21 January 2025
I am a postdoctoral researcher at the Amsterdam School of Communication Research, focusing on computational social science. My work involves developing frameworks to integrate data science tools into social science research. Recently, I evaluated linguistic and contextual bias in large language models. I tested the performance of vision-language models for extracting theoretical concepts from social media data. I also study social movements and nationalism through social media analysis using large language models.
Coming from a political science and sociology background where party manifestos and legislative texts are easily accessible, I was surprised to find how challenging it is to access news data in communication science due to copyright restrictions. Many databases, like LexisNexis, are costly and restrict automated batch downloading. Scraping the web for articles from news outlets is also a difficult and time consuming task. To address this, I initiated a project to curate a global dataset of news articles, using open-access web crawl data from Common Crawl. Our pilot currently covers 16 countries, with plans to expand to 90. We're working on securing funding to scale and enhance the project further.
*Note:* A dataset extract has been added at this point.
DFT results

A nearest-neighbor As_Si–Vac_Si pair in Si (global-minimum configuration found for each charge state) was studied in hybrid DFT (HSE06) (remark: the spin is unsure), where its (0/-1) charge transition level above the VBM at -1.5% hydrostatic volume change equals 0.728 eV, its (0/-1) charge transition level above the VBM at +1.5% hydrostatic volume change equals 0.863 eV, its Ev-referenced 0/-1 charge-state transition energy at +2% biaxial strain in the (001) plane, most favourable orientation equals 0.679 eV and its defect level E(0/-1) − Ev in the most stable orientation, uniaxially stressed along [110] to +1% strain equals 0.768 eV.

Data science evolves rapidly, staying updated is challenging. What I particularly enjoy about the DSC is the opportunity to connect with colleagues and exchange experiences on the newest methods and techniques. The interdisciplinary nature of the community exposes me to ideas and tools I wouldn't encounter otherwise.
I have a love-hate relationship with generative AI. It’s an incredibly powerful and versatile tool when used correctly, but I’m cautious about relying on it for everything. I'm currently working on a project that compares major generative AI models, weighing performance, reproducibility, and openness.
I first worked with R, but now use Python more frequently. Both have their strengths—R excels in statistical tests and visualization (I swear by ggplot!), while Python offers better scalability and is a slightly more stable when building apps. My choice often depends on which tool best fits the task at hand.